SME Chamber

Growing pressure to change EU biofuel policy

 Powering cars with plants once seemed like an unstoppable idea. Biofuel was sold as a way to reduce Europe's oil dependency on autocratic regimes, meet climate-change targets and help Europe's struggling farmers. But since the European Union agreed laws to promote biofuel, doubts have sprouted like weeds.

 

 

 

 

 

 

 

 

 

 

 

 

 

Now it looks increasingly likely that the EU will have to rewrite bioenergy laws to guard against their unintended consequences.

The problem that early biofuel enthusiasts did not anticipate was that every change in the natural world has a ripple effect somewhere else. A farmer may decide to sell 100 hectares of corn to a biorefinery instead of to a miller. With no change in land use, the greenhouse-gas emissions caused by the farming activity appear to be the same. The problem arises because the demand for that 100 hectares of food corn has not gone away.

One consequence is that maize prices rise.

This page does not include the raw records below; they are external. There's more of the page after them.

Q: What does r2SCAN give for the (010) surface plane of LaYO2(O2) (space group Cm, monoclinic) (remark: with the H2O split)?
A: The adsorption energy of H2O is -1.84 eV.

DFT results

Task: estimate the HSE06 hybrid DFT result for TiCu₂Si (P4/mmm, tetragonal) (remark: doubtful: it relaxed to a cell whose proportions differ from the given one's by over 8%).
Answer: ΘD (elastic) 428.8 K

Task: estimate the r2SCAN meta-GGA result for ScNbRu4 (F-43m) (on the lattice of ScNbCo4).
Answer: lowest zone-center optical phonon frequency (negative if imaginary) -96.14 1/cm

Task: estimate the DFT-LDA result for AgCu₂SbS₄ (I4̄2m, tetragonal) (remark: without LO-TO splitting).
Answer: highest optical phonon frequency at Γ 317 1/cm

Q: What does GGA-PBEsol give for ScPd₂Cu (I4/mmm, tetragonal)?
A: The E_form is -0.69 eV per atom.

Q: What does HSE06 hybrid DFT give for ZrWN (Imma, orthorhombic)?
A: The E_form is -0.66 eV per atom.

Task: estimate the GGA-PBEsol result for ZrF4 (Fddd) (on the lattice of PtF4).
Answer: mean nearest-neighbor separation 2.085 Å and ⟨dNN⟩ (Zr site, 6-fold coordination) 2.127 Å

Q: What does SCAN give for Ba2AlTaO6 (P4/mmm)?
A: The computed min. direct gap is 1.641 eV.

Task: estimate the MACE-MPA-0 (machine-learned potential) result for lithiowodginite (LiTa₃O₈).
Answer: cell volume per atom 11.9 Å3/atom
Experiment gives it a volume of 11.41 Å³/atom (diffraction).

Q: What does CHGNet 0.3.0 (machine-learned potential) give for Ti3In (I4/mmm)?
A: The cell volume per atom is 18.2 Å3/atom.

Q: What does PET-OMAD-S+D3(BJ) (machine-learned potential) give for YNbO4 (C2/m)?
A: The cell volume per atom is 14.9 Å3/atom.
Measurements on YNbO4 (C2/c) find a volume of 12.22 Å³/atom (diffraction).

Task: estimate the SCAN result for Hf₂Ni₂AlSb (I4̄2d, tetragonal).
Answer: computed band gap 0.58 eV

Task: estimate the r2SCAN meta-GGA result for wurtzite AlN.
Answer: cell parameter a 3.105 Å, c-axis lattice parameter 4.975 Å, ρ_calc 3.277 g/cm^3, mean nearest-neighbor separation 1.887 Å, shortest Al nearest-neighbour distance 1.887 Å and maximum distance from Al to its first-shell neighbors 1.899 Å
When it is measured, a = 3.112 Å (wurtzite) and the density is 3.26 g/cm³ (wurtzite, 300 K).

Q: What does HSE06 hybrid DFT give for Ba₂BiNbO₆ (C2/m, monoclinic)?
A: The computed band gap is 3.11 eV.
Experimentally, Ba2BiNbO6 (double perovskite, R-3) has a band gap of 2.8 eV (film, 300 K, UV-vis-NIR absorption).

Task: estimate the r2SCAN meta-GGA result for InAlWO₆ (P3̄1c, trigonal) ((0001) plane strained biaxially by +3%) (remark: without LO-TO splitting).
Answer: highest optical phonon frequency at Γ 798 1/cm

Task: estimate the TASK result for Li₂SrCaSb₂ (P3̄m1, trigonal).
Answer: directionally averaged hole effective mass (harmonic mean) 0.262 m_0

Task: estimate the HISS result for Sc2PdZn (Immm).
Answer: computed band gap 0.00 eV

Task: estimate the DFT-LDA result for LiSrP (R3̄m, rhombohedral).
Answer: computed band gap 1.23 eV

Q: What does PET-OMAD-S (machine-learned potential) give for Pt2AuCu5 (I4/mmm) (remark: without LO-TO splitting)?
A: The highest optical phonon frequency at Γ is 240 1/cm.

Task: estimate the GGA-PBEsol result for La₂Ru₃Pt (R3̄m, rhombohedral).
Answer: C33 236.1 GPa, C44 52.04 GPa, Hill-averaged Poisson ratio 0.390, polycrystalline P-wave velocity 4.311 km s⁻¹, aggregate shear-wave velocity VS 1.830 km s⁻¹ and ΘD (elastic) 232.8 K

Q: What does GGA-PBEsol give for AgAuSe (P2₁/m, monoclinic)?
A: The frequency of the highest optical mode at Γ in the computed cell is 231.4 1/cm.

Task: estimate the AM05 result for Ga4P3Sb (R3m) (remark: doubtful: it includes the strain energy of another functional's geometry).
Answer: E_form -0.28 eV per atom

Q: What does GGA-PBEsol give for TaTi2Ru3 (P4/mmm)?
A: The lowest zone-center optical phonon frequency (negative if imaginary) is 94.69 1/cm.

Q: What does r²SCAN+rVV10 give for Sn₂PtS₃Se₃ (P3m1, trigonal) (remark: doubtful: it includes the strain energy of another functional's geometry)?
A: The E_form is -0.48 eV per atom.

Task: estimate the HSE06 hybrid DFT result for YTiS (P4/nmm, tetragonal).
Answer: lowest zone-center optical phonon frequency (negative if imaginary) 93.02 1/cm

Simulation summary

Compound & Space group & Functional & Resistivity at 300 K [μΩ cm] \\
\hline
TiPdSi2 & Pmn21 & GGA-PBEsol & 92.3 \\
NiAg$_7$ & Fm$\bar{3}$m, #225 & GGA-PBEsol & 2.9 \\
LaCoAl$_6$ & P4/mmm, #123 & r²SCAN & 20.5 \\
TiRh$_2$Zn & P4/mmm, #123 & GGA-PBEsol & 19.3 \\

Another is that a different farmer may expand his farm by 100 hectares by ripping up rainforest or ploughing over biodiverse grasslands. This hidden ripple effect on the environment is known as indirect land-use change, a concept that now has its own acronym – ILUC – as well as a burgeoning scientific literature and numerous political interests.

The European Commission has until July to decide whether to amend EU legislation to take account of ILUC. According to the independent economist charged by the Commission with studying the issue, the need for action is clear. "It is obvious that they cannot neglect the fact that there is a land-use change effect [and] that it can be very strong," says David Laborde, a research fellow at the International Food Policy Research Institute (IFPRI), a research organisation dedicated to ensuring adequate food supplies based in Washington, DC.

Questionable targets

Laborde says that his findings call into question the EU target of deriving 10% of transport fuel from renewable energy by 2020. His work shows that all types of biofuel have land-use effects, but some are more dramatic than others. Biodiesel – fuels from rapeseed, maize or soya – causes more greenhouse-gas emissions than bioethanol, fuels produced from starchy or sugary crops such as sugar cane.

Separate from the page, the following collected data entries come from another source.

Computed values

crystal  system  method  remark  result
gas-phase silylation Cu(Me-amd) + SiH4 → Cu(SiH3) + HMe-amd  HMe-amd: N,N'-dimethylacetamidine, Me-amd: N,N'-dimethylacetamidinate  transition-state theory with Eckart tunneling on ωB97M-V//ωB97X-D3(BJ)  not checked against measurements; overstated, as the saddle lies below the reactants; the pair may be trapped as a complex  log10(k_∞/k_coll) at 100 °C -3.9; log10(k_∞/k_coll) at 200 °C -4.0; log10(k_∞/k_coll) at 300 °C -4.0; log10(k_∞/k_coll) at 400 °C -4.1
clean Mo(110) surface  reaction MoOCl4 → MoOCl3* + Cl* at a full inhibitor layer of (dimethylamino)trimethylsilane (bound by SiMe3(NMe2) → SiC5H14N* + ½ H2; 2.0 per nm²), less one molecule per cell,, 1.54 nm² surface unit cell, gas-phase pressure of 10 Pa  transition-state theory on optB88-vdW//r2SCAN+rVV10  not checked against measurements; an upper limit; with estimated vibrations  log10 of the reaction probability per surface collision at 400 °C 0.0
gas-phase reaction Hf(MeCp)2(CH3)2 + Si(NH2)4 → Hf(NHSi(NH2)3)(MeCp)2(CH3) + CH4  second reactant: a molecular model of an amino group; surface modeled: silicon nitride  transition-state theory with Eckart tunneling on ωB97M-V//ωB97X-D3(BJ)  not checked against measurements  log10(k_∞/k_coll) at 100 °C -15.9; log10(k_∞/k_coll) at 200 °C -14.3; log10(k_∞/k_coll) at 300 °C -13.1; log10(k_∞/k_coll) at 400 °C -12.3
the gas-phase oxidative addition Pt(CH3)2(cod) + SiH2Cl2 → PtH(SiHCl2)(CH3)2(cod)  cod: 1,5-cyclooctadiene  transition-state theory with Eckart tunneling on ωB97M-V//ωB97X-D3(BJ)  this method missed its lab check on rates; may be far slower at low pressure  log10(k_∞/k_coll) at 100 °C -13.1; log10(k_∞/k_coll) at 200 °C -11.8; log10(k_∞/k_coll) at 300 °C -10.9; log10(k_∞/k_coll) at 400 °C -10.2
addition WOF₄(g) + BH₃(g) → WH(BH₂O)F₄(g)  -  transition-state theory with Eckart tunneling on ωB97M-V//ωB97X-D3(BJ)  not checked against measurements; overstated, as the saddle lies below the reactants; may be far slower at low pressure  log10(k_∞/k_coll) at 100 °C -4.2; log10(k_∞/k_coll) at 200 °C -4.1; log10(k_∞/k_coll) at 300 °C -4.1; log10(k_∞/k_coll) at 400 °C -4.0
gas-phase formation of InHF₂ and BH₂F from InF₃ and BH₃ via ligand exchange  -  transition-state theory with Eckart tunneling on ωB97M-V//ωB97X-D3(BJ)  not checked against measurements; in ωB97M-V at 300 °C it's limited by collisions, so only an upper bound; overstated, as the saddle lies below the reactants  log10(k_∞/k_coll) at 100 °C 0.0; log10(k_∞/k_coll) at 200 °C 0.0; log10(k_∞/k_coll) at 300 °C 0.0; log10(k_∞/k_coll) at 400 °C 0.0
gas-phase ligand exchange Mo(CH2CHCH2)Cp(CO)2 + Si2H6 → MoHCp(CO)2 + CH2CHCH2SiH2SiH3  -  transition-state theory with Eckart tunneling on ωB97M-V//ωB97X-D3(BJ)  not checked against measurements  log10(k_∞/k_coll) at 100 °C -28.4; log10(k_∞/k_coll) at 200 °C -23.6; log10(k_∞/k_coll) at 300 °C -20.5; log10(k_∞/k_coll) at 400 °C -18.3
gas-phase reaction Hf(CH3)2Cp2 + SiH3OH → Hf(OSiH3)(CH3)2Cp + CpH  second reactant: a molecular model of a lone silanol, in its smallest model; surface modeled: silica  transition-state theory with Eckart tunneling on ωB97M-V//ωB97X-D3(BJ)  not checked against measurements; part of the path wasn't followed, so the barrier may be higher  log10(k_∞/k_coll) at 100 °C -15.2; log10(k_∞/k_coll) at 200 °C -13.3; log10(k_∞/k_coll) at 300 °C -12.0; log10(k_∞/k_coll) at 400 °C -11.0
clean W(110) surface  reaction Hf(NO3)4 → HfN4O12* (with its ring open) at a full inhibitor layer of butanethiol (bound by BuSH → C4H9* + S* + ½ H2; 2.7 per nm²), 1.48 nm² surface unit cell, gas-phase pressure of 10 Pa  transition-state theory on r2SCAN+rVV10  not checked against measurements; an upper limit; with estimated vibrations  log10 of the reaction probability per surface collision at 250 °C 0.0
formation of IrH(OH)Cl(CO)₃ from IrCl(CO)₃ and H₂O by gas-phase oxidative addition  -  transition-state theory with Eckart tunneling on ωB97M-V//ωB97X-D3(BJ)  this method missed its lab check on rates; may be far slower at low pressure  log10(k_∞/k_coll) at 100 °C -29.5; log10(k_∞/k_coll) at 200 °C -24.2; log10(k_∞/k_coll) at 300 °C -20.8; log10(k_∞/k_coll) at 400 °C -18.3
gas-phase protolysis Rh(C2H4)2(acac) + HCOOH → Rh(C2H4)2(HCOO) + Hacac  Hacac: acetylacetone (enol), acac: acetylacetonate  transition-state theory with Eckart tunneling on ωB97M-V//ωB97X-D3(BJ)  this method missed its lab check on rates  log10(k_∞/k_coll) at 100 °C -5.1; log10(k_∞/k_coll) at 200 °C -4.9; log10(k_∞/k_coll) at 300 °C -4.9; log10(k_∞/k_coll) at 400 °C -5.0
gas-phase reaction Si(CH3)3(NHSi(CH3)3) + HOSiH2OSiH2OH → Si(CH3)3(OSiH2OSiH2OH) + Si(CH3)3(NH2)  path: proton relay through the neighboring OH; second reactant: a molecular model of a pair of neighbouring silanols; surface modeled: silica  transition-state theory with Eckart tunneling on ωB97M-V//ωB97X-D3(BJ)  not checked against measurements; the direct proton transfer may be lower; part of the path wasn't followed, so the barrier may be higher  log10(k_∞/k_coll) at 100 °C -17.5; log10(k_∞/k_coll) at 200 °C -15.7; log10(k_∞/k_coll) at 300 °C -14.5; log10(k_∞/k_coll) at 400 °C -13.7
a-Si₃N₄ slab terminated by NH₂ (4.3 nm⁻²) and NH (4.3 nm⁻²)  reaction N-H* + Si2Cl6 → N-Si(SiCl3)Cl2* + HCl, 1.16 nm² surface unit cell, gas-phase pressure of 10 Pa  transition-state theory on r2SCAN+rVV10  this method missed its lab check on sticking probabilities; its edge-sharing tetrahedra may be unusually reactive; one patch of a glass that a learned potential made; the slab has a lower form  log10 of the reaction probability per surface collision at 250 °C -1.7
the gas-phase abstraction NbCl5 + CH3 → NbCl4 + CH3Cl  -  transition-state theory with Eckart tunneling on ωB97M-V//ωB97X-D3(BJ)  not checked against measurements  log10(k_∞/k_coll) at 100 °C -6.5; log10(k_∞/k_coll) at 200 °C -5.8; log10(k_∞/k_coll) at 300 °C -5.4; log10(k_∞/k_coll) at 400 °C -5.1
clean TiN(100)  reaction MoOF4 → MoOF3* + F* at a full inhibitor layer of aniline (bound by aniline → C6H6N* + ½ H2; 4.5 per nm²), 1.78 nm² surface unit cell, gas-phase pressure of 10 Pa  transition-state theory on r2SCAN+rVV10  not checked against measurements; from a constrained structure, not a true saddle; the inhibitors move aside, over an unknown barrier; the top may be a constrained point on the way into the layer; with estimated vibrations  log10 of the reaction probability per surface collision at 400 °C -7.9
gas-phase reaction RuCp2 + Si(CH3)(OSiH3)3 → Ru(CH3)Cp + Si(OSiH3)3(cyclo[CHCHCHCHCH])  second reactant: a molecular model of a methyl; surface modeled: a low-k organosilicate  transition-state theory with Eckart tunneling on ωB97M-V//ωB97X-D3(BJ)  not checked against measurements; another of the model's groups binds in the highest saddle, which may lie too low; part of the path wasn't followed, so the barrier may be higher  log10(k_∞/k_coll) at 100 °C -53.2; log10(k_∞/k_coll) at 200 °C -43.4; log10(k_∞/k_coll) at 300 °C -36.9; log10(k_∞/k_coll) at 400 °C -32.4
gas-phase oxidative addition WCp2 + CH3OH → WH(CH3O)Cp2  -  transition-state theory with Eckart tunneling on ωB97M-V//ωB97X-D3(BJ)  this method missed its lab check on rates; needs a change of spin, so may be far slower; may be far slower at low pressure; strong spin-orbit coupling is left out  common logarithm of the limiting high-pressure reaction probability per collision via the singlet route at 100 °C -9.8; common logarithm of the limiting high-pressure reaction probability per collision via the singlet route at 200 °C -9.1; common logarithm of the limiting high-pressure reaction probability per collision via the singlet route at 300 °C -8.6; common logarithm of the limiting high-pressure reaction probability per collision via the singlet route at 400 °C -8.2
protonolysis reaction SiH₂Cl₂(g) + HN(CH₃)₂(g) → SiHCl₂N(CH₃)₂(g) + H₂(g)  -  transition-state theory with Eckart tunneling on ωB97M-V//ωB97X-D3(BJ)  this method missed its lab check on rates  log10(k_∞/k_coll) at 100 °C -20.7; log10(k_∞/k_coll) at 200 °C -17.7; log10(k_∞/k_coll) at 300 °C -15.6; log10(k_∞/k_coll) at 400 °C -14.0
clean Ta(110) surface  reaction HfCl4 → HfCl2* + Cl* + Cl* (in which further bonds part too), 1.23 nm² surface unit cell, gas-phase pressure of 10 Pa  transition-state theory on r2SCAN+rVV10  this method missed its lab check on sticking probabilities; a higher saddle may lie on the way  log10 of the reaction probability per surface collision at 250 °C 0.0
gas-phase formation of AlH(C₂H₅)(CH₃) and Zn(C₂H₅)(CH₃) from AlH(CH₃)₂ and Zn(C₂H₅)₂ via ligand exchange  -  transition-state theory with Eckart tunneling on ωB97M-V//ωB97X-D3(BJ)  not checked against measurements; part of the path wasn't followed, so the barrier may be higher; overstated, as the saddle lies below the reactants; another path may be far faster  log10(k_∞/k_coll) at 100 °C -1.0; log10(k_∞/k_coll) at 200 °C -2.1; log10(k_∞/k_coll) at 300 °C -2.8; log10(k_∞/k_coll) at 400 °C -3.2
a-Al₂O₃ with a surface OH coverage of 7.2 per nm²  reaction [C6H6N]* + MoCl5 → Cl* + [C6H6N]MoCl4 at a full inhibitor layer of aniline (bound by aniline + OH* → C6H6N* + H2O; 4.5 per nm²), 1.11 nm² surface unit cell, gas-phase pressure of 10 Pa  transition-state theory on HSE06-D3(BJ)//r2SCAN+rVV10  not checked against measurements; a higher saddle may lie on the way; from a constrained structure, not a true saddle; one patch of a glass that a learned potential made; the constraint may raise the top; the slab has a lower form; with estimated vibrations  log10 of the reaction probability per surface collision at 400 °C -20.0
a-HfO₂ with a surface OH coverage of 6.7 per nm²  reaction O-H* + MoCl5 → O-MoCl4* + HCl at a full inhibitor layer of butanethiol (bound by BuSH + OH* → C4H9S* + H2O; 3.3 per nm²), less one molecule per cell,, 1.19 nm² surface unit cell, gas-phase pressure of 10 Pa  transition-state theory on optB88-vdW//r2SCAN+rVV10  not checked against measurements; one patch of a glass that a learned potential made; with estimated vibrations  log10 of the reaction probability per surface collision at 400 °C 0.0
hydroxylated monoclinic ZrO₂(1̄11) with 4.5 bridging OH nm⁻²  reaction OH* + BuSH → SBu* + H2O (BuSH = butanethiol), 1.33 nm² surface unit cell, gas-phase pressure of 10 Pa  transition-state theory on rev-vdW-DF2//r2SCAN+rVV10  this method missed its lab check on sticking probabilities; no saddle was found  log10 of the reaction probability per surface collision at 250 °C -1.2
gas-phase metathesis [Pt(acac)2] + AlH₃ → [PtH(acac)] + AlH₂(acac)  acac: acetylacetonate  transition-state theory with Eckart tunneling on ωB97M-V//ωB97X-D3(BJ)  not checked against measurements; a far lower saddle may exist; overstated, as the saddle lies below the reactants  log10(k_∞/k_coll) at 100 °C -1.1; log10(k_∞/k_coll) at 200 °C -1.7; log10(k_∞/k_coll) at 300 °C -2.1; log10(k_∞/k_coll) at 400 °C -2.4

The problem is that Europe's transport system and political incentives are stacked in favour of biodiesel. By 2020 around four-fifths of the demand for biofuel is likely to be met by biodiesel rather than more environmentally friendly bioethanol. European farmers have rushed to plant rapeseed to meet the surge in demand for biodiesel. In contrast, bioethanol, produced in large quantities in Brazil, is subject to steep tariffs at the EU border.

Three options

In May, a draft of Laborde's study will be sent to the Commission's impact assessment board. According to people familiar with the issue, the Commission now faces three options. The first – as in all EU lawmaking – is to do nothing.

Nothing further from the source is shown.